Gregory P. Williams is chair of the Corporate Department at Richards, Layton & Finger. This post is based on a Richards, Layton & Finger publication, and is part of the Delaware law series, which is cosponsored by the Forum and Corporation Service Company; links to other posts in the series are available here.

Senate Bill 75, which contains several important amendments to the General Corporation Law of the State of Delaware (the “DGCL”), was signed by Delaware Governor Jack Markell on June 24, 2015. As described in this post, the 2015 legislation includes, among other things:

  • Prohibition on Fee Shifting. The legislation amends Sections 102 and 109 to prohibit “fee shifting” provisions in certificates of incorporation and bylaws of stock corporations.
  • Authorization of Delaware Forum Selection Clauses. The legislation adds new Section 115 to validate provisions in certificates of incorporation and bylaws that select the Delaware courts as the exclusive forum for “internal corporate claims.”
  • Flexibility in Stock and Option Issuances. The legislation amends Section 152 to provide greater flexibility in stock issuances, and makes corresponding amendments to Section 157 in respect of the authorization of rights and options to purchase stock.
  • Ratification of Defective Corporate Acts and Stock. The legislation amends Sections 204 and 205 to clarify and streamline the procedures for ratifying defective corporate acts and stock.
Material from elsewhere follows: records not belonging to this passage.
HSE06+D3(BJ) gives C22H18O2 (space group #2) (at 0.5 GPa) (remark: doubtful: the cell isn't fully relaxed) a volume per atom of 8.8 A^3/atom. Experimentally, C22H18O2 (P-1) at ambient pressure has a volume of 9.35 Å³/atom (100 K, diffraction).
PBEsol predicts that SrMg2Cd2 (space group I4/mmm) has a volume per atom of 26.6 A^3/atom.
PET-OMat-S (machine-learned potential) predicts that Ni3PdPt4Pb4 (space group I4mm) (+1.5% biaxial strain in the (100) plane) has a volume per atom of 18.4 A^3/atom.
r2SCAN gives Rb2PbSe2O8 (space group #166) a volume per atom of 16.4 A^3/atom.
r²SCAN+D3(BJ)-ATM predicts that C14H4S12 (space group #2) (-1.2% biaxial strain in the (010) plane) has a volume per atom of 15.1 A^3/atom. In experiments on unstrained C14H4S12 (P-1), the volume is 15.67 Å³/atom (292 K, diffraction).
r2SCAN gives cubic antiperovskite Ca3GeO a volume per atom of 20.8 A^3/atom. In experiments on it, the volume is 21.14 Å³/atom (diffraction).
HSE06+D3 gives C16H11BrO (space group #14) a volume per atom of 10.6 A^3/atom. Measurements on it find a volume of 10.64 Å³/atom (153 K, diffraction).
MACE-MPA-0 (machine-learned potential) predicts that Ba3Ga2Ge2 (space group #71) (-2.4% biaxial strain in the (001) plane) has a volume per atom of 30.5 A^3/atom.
PET-OMat-S+D3(BJ) (machine-learned potential) predicts that Sr3ZnS4 (space group #123) has a volume per atom of 24.6 A^3/atom.
PBEsol predicts that SnGe11Si2 (space group #160) has a volume per atom of 23.2 A^3/atom.
rev-vdW-DF2 predicts that ZrNAt (space group Pmmn) has a volume per atom of 25.4 A^3/atom.
r2SCAN predicts that NiAu8 (space group #139) has a volume per atom of 16.8 A^3/atom.
PBEsol predicts that ZnHgAs2P2 (space group C2) (C2 order with 50% unlike pairs) has a volume per atom of 21.3 A^3/atom.
PET-MAD-S 1.6 (machine-learned potential) predicts that GeSi6C (space group #38) (-0.75% uniaxial strain along [001]) has a volume per atom of 17.6 A^3/atom.
HSE06 predicts that NaRa2ReO6 (space group #225) has a volume per atom of 15.0 A^3/atom.
HSE06+D3 predicts that SbAs3Se6 (space group P21/m) has a volume per atom of 25.4 A^3/atom.
HSE06 predicts that LaMoN3 (space group #11) has a volume per atom of 16.7 A^3/atom.
MACE-MPA-0 (machine-learned potential) predicts that Co2Pd2Cu3 (space group #44) (-1% uniaxial strain along [100]) has a volume per atom of 12.8 A^3/atom.
PBEsol gives Hg4SnSe5 (space group R-3m) a volume per atom of 23.5 A^3/atom.
r2SCAN gives Ti3Ir2PdGaAl2 (space group Amm2) a volume per atom of 15.2 A^3/atom.
r2SCAN gives Gd2Mn2O7 (space group C2/m) (-2.4% uniaxial strain along [100]) a volume per atom of 14.7 A^3/atom.
PBEsol gives WAu5 (space group #189) (+1.2% biaxial strain in the (0001) plane) a volume per atom of 17.1 A^3/atom.
r2SCAN predicts that Cd2Zn2Se3Te (space group #5) has a volume per atom of 27.0 A^3/atom.
r2SCAN gives MnCo2Al (space group P4/mmm) a volume per atom of 11.4 A^3/atom.
MACE-MPA-0 (machine-learned potential) predicts that Mn5Co6Si (space group #71) (+3% biaxial strain in the (001) plane) has a volume per atom of 12.1 A^3/atom.
PBEsol gives NbTi2Si3C6 (space group P3m1) a volume per atom of 11.8 A^3/atom.
r2SCAN predicts that TaCuAgAl (space group #216) has a volume per atom of 15.5 A^3/atom.
LDA predicts that MgSc2Ir (space group #123) has a volume per atom of 19.2 A^3/atom.
r2SCAN predicts that Sb2O2Se (space group Immm) has a volume per atom of 20.7 A^3/atom.
HSE06+D3 gives ordered Zr0.75Ti0.25S2 (space group #166) a volume per atom of 22.8 A^3/atom.
r2SCAN predicts that brownmillerite Sr2In2O5 (space group #46) (-0.8% biaxial strain in the (100) plane) has a volume per atom of 15.6 A^3/atom. As measured, unstrained Sr2In2O5 (Ima2) has a volume of 15.46 Å³/atom (diffraction).
LDA predicts that HfTe (space group #109) has a volume per atom of 22.4 A^3/atom.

  • Public Benefit Corporations. The legislation amends Section 363 to loosen the restrictions on (x) an existing corporation becoming a “public benefit corporation” and (y) a public benefit corporation ceasing to be a public benefit corporation. It also adds a “market out” exception to the appraisal rights provided in Section 363(b) in connection with a corporation becoming a public benefit corporation.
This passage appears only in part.